Islamabad: Pakistan wishes to have "friendly, cooperative and good neighbourly relations" with India as there are tremendous opportunities for the two countries to enhance cooperation for their mutual benefit, President Asif Ali Zardari said on Tuesday. Zardari made the remarks at a special Diwali dinner he hosted at the presidency for visiting Bihar Chief Minister Nitish Kumar and his delegation. "We want the peaceful resolution of all outstanding disputes for lasting peace in the region," he said.
Expressing satisfaction at the ongoing dialogue with India, Zardari said there was a "general consensus" among the mainstream political parties of Pakistan to have good neighbourly relations with India. Welcoming Nitish and his delegation, Zardari extended his greetings for Diwali and said such parliamentary exchanges between the two sides are highly encouraging and will contribute to the deepening of people-to-people contacts. The two countries should explore the scope for cooperation in fields like education, health and community development, he said.
The two sides should also consider establishing friendship groups in their provincial assemblies similar to those existing in the national parliaments, as this would lead to create greater understanding between lawmakers, he added. Zardari decided to host a special Diwali dinner for Nitish on learning that his meeting with the Indian leader coincided with the Hindu festival of lights, Indian officials said. Nitish and his delegation were earlier scheduled to call on Zardari at the presidency in the evening and the meeting was to be followed by a formal dinner hosted by the Foreign Ministry.
The President's decision reflected the importance being attached to Nitish's visit by the Pakistan Peoples Party-led government. Zardari has taken a personal interest in pushing for better ties with India, especially in trade and commerce, said Fawad Chaudhry, a special assistant to Prime Minister Raja Pervez Ashraf. Among those who attended the dinner were Acting Indian High Commissioner Gopal Baglay, Rajya Sabha member NK Singh, Foreign Minister Hina Rabbani Khar, Minister for National Harmony Paul Bhatti and senior Pakistani officials.
During his interaction with Nitish, Zardari also lauded the "rich cultural and civilisational heritage of Bihar" and said greater interaction between the people and greater cooperation and exchanges with the Bihar government in diverse areas would prove mutually beneficial. Zardari appreciated the "Bihar model of development" due to its emphasis on social sector development, particularly in education, healthcare and community development. He also referred to the Benazir Income Support Programme, Pakistan's flagship poverty alleviation scheme named after his late wife, former premier Benazir Bhutto.

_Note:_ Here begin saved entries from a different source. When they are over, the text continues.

Mo (298 K) by measurement -> shear modulus 120.6 GPa
SiO2 (amorphous, 293 K) by measurement -> shear modulus 31.38 GPa
Al by measurement -> shear modulus 25 GPa
SiO2 (polycrystal, quartz) by measurement -> shear modulus 40 GPa
KCl (sylvite, isotropic polycrystalline average) by measurement -> shear modulus 9.4 GPa
CaWO4 (tetragonal, Hill average of measured adiabatic single-crystal elastic constants, 295 K) by measurement -> shear modulus 37.18 GPa
LiTaO3 (trigonal, Hill average of measured adiabatic single-crystal elastic constants, 298 K) by measurement -> shear modulus 92.02 GPa
LiCl (Fm-3m, rock salt, Hill average of measured single-crystal constants, 295 K) by measurement -> shear modulus 19.26 GPa
CaMoO4 (powellite, isotropic average, 298 K) by measurement -> shear modulus 39.9 GPa
H2O (ice, typical value) by measurement -> shear modulus 3.6 GPa
GeO2 (P42/mnm, rutile, Hill average of single-crystal elastic constants, 293 K) by measurement -> shear modulus 150.9 GPa
MgO (isotropic average from single-crystal moduli, 300 K) by measurement -> shear modulus 131.8 GPa
ZrO2 (ceramic, dense, CaO-stabilised, 298 K) by measurement -> shear modulus 95 GPa
Mg (P63/mmc, hcp, torsion modulus, along c) by measurement -> shear modulus 16.67 GPa
Si3N4 (ceramic, β, hot-pressed, directional average) by measurement -> shear modulus 122 GPa
Sb by measurement -> shear modulus 20.7 GPa
Ti3Si0.5Al0.5C2 (polycrystal, 298 K) by measurement -> shear modulus 136.8 GPa
MgO by measurement -> shear modulus 129 GPa
Ni (electroformed) by measurement -> shear modulus 76 GPa
Fe (alpha (bcc), 99.9+% purity) by measurement -> shear modulus 80 GPa
Cd (minimum over directions, along 30 deg from c) by measurement -> shear modulus 18 GPa
NaCl (600 K) by measurement -> shear modulus 12.11 GPa
CaMgSi2O6 (diopside, isotropic aggregate value, 298 K) by measurement -> shear modulus 64.9 GPa
ZnS (sphalerite, isotropic polycrystal average) by measurement -> shear modulus 32.3 GPa
Al (Fm-3m, fcc, 298 K) by measurement -> shear modulus 25 GPa
La2CuO4 (ceramic, corrected to zero porosity) by measurement -> shear modulus 63 GPa
Sb (wire) by measurement -> shear modulus 19.719 GPa
Cu0.706Zn0.294 (rolled brass, 70% Cu 30% Zn) by measurement -> shear modulus 40 GPa
Cu (Fm-3m, fcc) by measurement -> shear modulus 45.1 GPa
TiC (Fm-3m, rock salt) by measurement -> shear modulus 172 GPa
ZnO (zincite, constant electric field, 298 K) by measurement -> shear modulus 46.3 GPa
Zn by measurement -> shear modulus 38.05 GPa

He said Pakistan would be happy to share its experience in eradicating poverty and unemployment with Indian authorities. Nitish thanked the President for warmly welcoming him and his delegation and said the Indian people were keen to promote good friendly relations with Pakistanis. The Bihar Chief Minister began a week-long visit to Pakistan on Friday.
Over the weekend, Nitish has shared his experiences in improving governance in Bihar with functionaries of the southern province of Sindh. Nitish toured the historic site of Mohenjodaro, visited an ancient Hindu temple and addressed a Hindu panchayat in Sindh. He has also spoken of the need for India and Pakistan to co-exist peacefully and work for good governance.